(Beginning of Text provided)
The `ggcorr`

function is a visualization function to plot correlation matrixes as `ggplot2`

objects. It was inspired by a Stack Overflow question.

Correlation matrixes show the correlation coefficients between a relatively large number of continuous variables. However, while R offers a simple way to create such matrixes through the `cor`

function, it does not offer a plotting method for the matrixes created by that function.

The `ggcorr`

function offers such a plotting method, using the “grammar of graphics” implemented in the `ggplot2`

package to render the plot. In practice, its results are graphically close to those of the `corrplot`

function, which is part of the excellent `arm`

package.

`ggcorr`

is available through the `GGally`

package:

`install.packages("GGally")`

It can also be used as a standalone function:

`source("https://raw.githubusercontent.com/briatte/ggcorr/master/ggcorr.R")`

The main package dependency of `ggcorr`

is the `ggplot2`

package for plot construction.

`library(ggplot2)`

The `ggplot2`

package can be installed from CRAN through `install.packages`

. Doing so will also install the `reshape2`

package, which is used internally by `ggcorr`

for data manipulation.

The examples shown in this vignette use NBA statistics shared by Nathan Yau at his excellent blog “Flowing Data”.
(End of Text provided)
Task to complete: According to the text about the `ggcorr` function, which package is used internally by `ggcorr` for data manipulation?
(Beginning of Stored data)
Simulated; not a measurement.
{"formula": "SrBiO2Br", "space_group": "Cmcm", "property": "point defect", "of": {"defect": "Bi on Sr's site"}, "method": {"name": "r²SCAN supercell at one k-point, searched from several starting structures in PBEsol, corrected for its size, and set against HSE06's band edges", "program": "VASP 6.6.1, with our DFT code for the band edges and the permittivity, and pydefect 0.10.1 for the correction"}, "notes": ["Charges from +3 to −3 were calculated, in a supercell of 60 atoms whose images lie 11.3 Å apart. There, at one mean-value k-point, away from Γ, VASP relaxed 24 defect structures with PBEsol, and then, with r²SCAN, the best at each charge that the defect held. A relaxation stops, often at its first step in the second functional, once it is predicted to gain under 4 meV more in the first or 8 meV in the second, and that gain is counted. One that runs out of steps may have up to 50 meV left. The size correction (after Kumagai and Oba) uses a static permittivity of 9.1 to 16.6 by axis.", "Only the nearest neighbours are listed, so longer bonds may be left out. In such a compound of Bi, HSE06's gap may be too wide as well as too narrow, and the levels' depths err with it. The edges' error also passes into the formation energies of charged states, and of those with a shallow or localised carrier.", "The remaining notes are on the crystal's structure and ground state.", "With spin–orbit coupling a gap in r²SCAN is usually too narrow, so it needn't be nearer the real one than the gap without."], "caution": "Some of these results are doubtful; see the notes after them.", "values": {"host_band_gap_eV": 4.25, "stable_charges": [1, 0], "further_charges_may_be_stable": true, "transition_levels": [{"charges": "+1/0", "above_valence_band_eV": null, "below_conduction_band_eV": null}], "formation_energy_with_fermi_level_at_valence_band_top_eV": {"+1": -2.54, "0": null}, "formation_energy_with_fermi_level_in_mid_gap_eV": -0.42, "growth_for_these_energies": {"favours_the_defect": "most", "chemical_potentials_from_elements_at_0_K_eV": {"Bi": 0.0, "Sr": -4.71}, "in_equilibrium_with": ["elemental Bi", "solid BiOBr from the Materials Project", "solid Bi₄O₅Br₂ from the Materials Project"]}, "opposite_growth": {"chemical_potentials_from_elements_at_0_K_eV": {"Bi": -2.17, "Sr": -4.85}, "in_equilibrium_with": ["O₂ gas at 1000 K and 1 bar", "solid Sr₃BiO₃Br₃ (structure by analogy)", "solid SrO from the Materials Project"], "adds_to_formation_energy_eV": 2.03}, "unpaired_electrons": {"+1": 0, "0": 1}}, "structure": {"cell": {"a": 5.8, "b": 12.925, "c": 5.674}, "sites": [["Sr", "4c", 0, 0.1029, 0.25], ["Bi", "4c", 0, 0.4217, 0.25], ["O", "8e", 0.268, 0, 0], ["Br", "4c", 0, 0.7555, 0.25]], "relaxed_in": "r²SCAN", "starting_structure": "a measured one from the Crystallography Open Database"}, "ground_state": {"method": "r²SCAN", "program": "our DFT code", "energy_above_hull_meV_per_atom": 0, "magnetic_order": "none"}, "notes_on_the_results": {"notes": ["Aligned by the mean electrostatic potential, HSE06's valence-band top lies 0.45 eV below r²SCAN's, and its conduction-band bottom 0.17 eV above r²SCAN's, whose gap is 3.63 eV with the supercell's settings. These values leave out spin–orbit coupling, which narrows the ground state's gap by 0.23 eV. Unless it is said below, a deep level stays put while those edges move, so its depth changes by that edge's shift.", "The charges' crossing (+1/−3) lies 3.78 eV above the valence-band top.", "At a charge of +1, it has 4 O at 2.24 Å and 2 Br at 3.56 Å, where Sr had 4 O at 2.49 Å and 4 Br at 3.38 to 3.51 Å (of which 2 Br are now 3.72 Å away), and lies 0.3 Å off the site. At a charge of −3, it has 1 O at 2.47 Å and 1 Br at 2.91 Å, where Sr had 4 O at 2.49 Å and 4 Br at 3.38 to 3.51 Å (of which 3 O are now 3.06 to 3.80 Å away and 3 Br are now 3.74 to 4.57 Å away), and lies 1.3 Å off the site, and one O atom has moved 0.8 Å away from the defect's site. At a charge of 0 the defect has the localised electron. 52% of its orbital is on one Bi. The Bi's 4 bonds to O, of 2.24 Å, lengthen by 0.08 Å.", "The following capture's numbers are only for information, and aren't settled, since the energy of one of its two charges isn't. At a charge of 0 the defect can capture a hole from the valence-band top, which frees 3.21 eV. The atoms then move, by 4.1 amu^½ Å in mass-weighted distance, and give 0.92 eV to phonons, so the emission peaks at 2.29 eV. Of that relaxation, 0.28 eV is the correction for the cell's size, mostly for the ions' polarisation beyond it. The motion and its forces are only those within the cell. By the forces that set off that motion, the phonons' mean energy is 50 meV, and so the Huang–Rhys factor is 18. That makes the band 0.51 eV wide at half its height in the cold, and 0.59 eV at 300 K. The two states' parabolas cross 1.4 eV up, which is the classical barrier to capture without light. Any error in HSE06's gap passes into these energies.", "At a charge of 0 the electron is loosely trapped. In our tests such ones came out up to 1.1 eV deeper than in HSE06, so that charge's energy and levels aren't settled. Whether a charge more negative than 0 is stable isn't known, since that turns on an energy that this method can't give.", "These numbers aren't settled, and are only for information. With the Fermi level at the valence-band top, the formation energy came out at 0.67 eV at a charge of 0, 4.88 eV at −1, 8.98 eV at −2 and 12.59 eV at −3. A localised carrier's energy is from an orbital of the distorted cell without it, and moves with its band edge from r²SCAN to HSE06. Counted from the valence-band top, the runs put the level (+1/0) at 3.21 eV and the level (0/−3) at 3.97 eV.", "Br₂ and O₂ are taken as no richer than at 1000 K and 1 bar, and all else is at 0 K. With the Fermi level less than 2.54 eV above the valence-band top its energy is below zero, so it would form until it had pushed the Fermi level back.", "The remaining notes are on the crystal's structure and ground state.", "Without spin–orbit coupling, a wide gap in r²SCAN of an oxide of Bi is typically within about 10% of the measured edge of absorption."], "on_the_method": {"known_error": "This sort of defect wasn't checked systematically, but donors' levels deeper than 0.1 eV were 0.4 eV from measured ones on average, and anion vacancies' 0.6 eV; formation energies were 0.5 eV off for Schottky and Frenkel pairs, nearly all in halides, and a like calculation of neutral oxygen vacancies was 0.8 eV off."}}, "run_times": {"this_property": ["Our DFT code, r²SCAN single point (10 atoms, 48 k-points): 7 s on 4 vCPUs (AMD EPYC).", "Our DFT code, HSE06 single point with band energies (10 atoms, 36 k-points, bands at 2 k-points): 43 s on 16 vCPUs (Intel Xeon).", "Our DFT code, r²SCAN single point with band energies (10 atoms, 90 k-points, bands at 4 k-points): 9 s on 4 vCPUs (Intel Xeon).", "Our DFT code, r²SCAN DFPT Γ-point phonons, permittivity and Born charges with their ground state (10 atoms, 48 k-points, further k-points of its own for the field's response): 22 s on 16 vCPUs (AMD EPYC).", "pydefect, finite-size charge corrections, 35 runs: 1 to 3 s each on 4 vCPUs (AMD EPYC), summing to 77 s.", "Its runs, timed or not, include those on the perfect crystal, and any on an element, but not those behind its hull of competing phases."]}}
(End of Stored data)
Answer to the exercise: The `reshape2` package is used internally by `ggcorr` for data manipulation.